Through auditing the museum collection we aim to improve documentation about the objects we look after and put on display. During the audit we record the location, condition and take a photograph of each object so that we have a visual as well as a written record of everything.
Mondays are usually my audit day. It is very exciting task as I know I am opening boxes that may not have been opened in a long time! On audit days I either work in the stores collecting the location information and taking photographs, or I am updating the records onto our collections management database. The level of information the museum holds about the objects in store varies. Some objects have a good story documented on file, other objects may have had very little recorded about them at the time of donation.
If you find that you would like to contribute to any object information on the collection blogs, please do comment on the post, we always welcome more information!
Here a few items audited and updated yesterday…
Measham Ware teapot, 1912
Inscribed “Mr. and Mrs. Brown 1912 Home Sweet Home”. Pot decorated with baskets of flowers, sprays of thistles and leaves and peacocks. Two single thistles and floral decor together with small teapot on lid.
Teapots like these were also known as Barge Ware because they were often sold to working boatmen and women.

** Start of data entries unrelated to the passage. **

Compound & Theory & Interface energy [J/m²] \\
\hline
BaGe6 deposited on AlN (0001) & ML-r2SCAN & 1.5 \\
Nb3Sn deposited on AlN (0001) & ML-r2SCAN & 2.2 \\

Q: What does ML-r2SCAN+rVV10 give for Cu3NbTe2O2 (Cmm2) (for T = 300 K)?
A: The c-axis lattice thermal conductivity is 3.14 W/(m·K).

Task: estimate the ML-r2SCAN+rVV10 result for Ba5P2S2 (Ima2) (for T = 300 K).
Answer: c-axis lattice thermal conductivity 0.99 W/(m·K)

Values estimated by a neural network for materials that may not exist (not calculations):

ML-r2SCAN+rVV10 run on monolayer HfS2 on Pb(110) finished: unrelaxed interfacial cleavage energy = 0.5 J/m2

They were often given as wedding presents or passed down through the family generations.
Blue engineering coping brick, 19th Century
Stamped “T-HARDY / NUNEATON”. Blue engineering bricks like these were manufactured in and around Nuneaton during the 1800s to 1900s. The quality of the clay is the local area is incredibly rich and companies such as Haunchwood Brick and Tile and Stanleys were successful at mining the clay and producing excellent building materials during this time.